The pending transition to digital television could prevent some San Diego residents from getting important public safety messages if they are not prepared, officials cautioned Tuesday.

After Feb. 17, full-power television stations will stop transmitting in analog and broadcast programs only in digital signals.

“We want to make sure that televised information from the Emergency Broadcast System, the updates provided by city public safety agencies and coverage on the news can still be delivered across the region,’' San Diego Mayor Jerry Sanders said.

He said during the 2007 wildfires and recent crash of a military jet into a University City neighborhood, “television media was the best source for up-to-date information’’ from police and fire.

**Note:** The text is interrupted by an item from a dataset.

DFT results

NbSe₈SrTiTl₅ in P2₁2₁2, no. 18 was studied in hybrid DFT (HSE06), where its calculated bandgap energy equals 2.5 eV.
Within DFT (r2SCAN), Rh₂Si in Pnma, no. 62 is found to have a total magnetic moment per atom of 0.0 Bohr magnetons per atom.
Lu2Hg9Ge4F24 in P-1 was studied in r²SCAN+D4, where its calculated density equals 7.78 g/cm3, its decomposition energy ΔEd (compound minus competing phases) equals 30 meV/atom and its density of states at the Fermi energy equals 0.05 per eV per atom.
Within DFT (r2SCAN), Fe₇Sn in Im3̄m, no. 229 is found to have a ΔEf of 0.1 eV per atom.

“Maintaining that service is contingent on making sure everyone can continue to receive television broadcasts,’' Sanders said. “That relies on everyone getting ready for digital TV.’'

Sanders was joined by Jonathan Adelstein, a member of the Federal Communications Commission, at an afternoon news conference to encourage residents to prepare for the switch.

“We need to have everybody ready for the digital transition,’' Adelstein said. “You can’t afford to not have access to TV because it could mean loss of access to life-saving information.’'

Those who have newer digital televisions or subscribe to cable or satellite service will not be impacted by the change.

However, people who get their television free through an antenna will get static after Feb. 17 if they don’t get a converter box, buy a new digital television or subscribe to a paid service.

The government is offering $40 coupons to help offset the cost of a converter box, but there is a huge backlog. The converter boxes run $40-$70 at retail stores without the coupon.

The National Telecommunications and Information Administration has also announced that it has run out of money for the coupons and has started putting people on a waiting list, Adelstein said.

“I am very disappointed to learn of that,’' Adelstein said, adding that Congress was reassured there were enough resources.

Despite the lack of funding for the program, Adelstein said people need to continue to apply for the coupons.

“Just because right now there is a waiting list doesn’t mean people shouldn’t apply,’' Adelstein said.

“That waiting list will move,’' he said. “People will still be able to get them, I hope, eventually. But, if they don’t apply soon they are going to be further down on the waiting list and they are much more likely to not be able to get one before February 17.’'

“If people want to get federal help for this they need to immediately apply, and I mean today, for those coupons,’' he said.

According to Adelstein, about 9 percent, or about 100,000 households, in San Diego get their television exclusively over the air and not from cable or satellite service.

That number is far greater nationwide, with almost half of all households not yet ready for the transition, he said.

Adelstein was scheduled to attend a town hall-style meeting later Tuesday in Chula Vista to discuss the transition to digital television.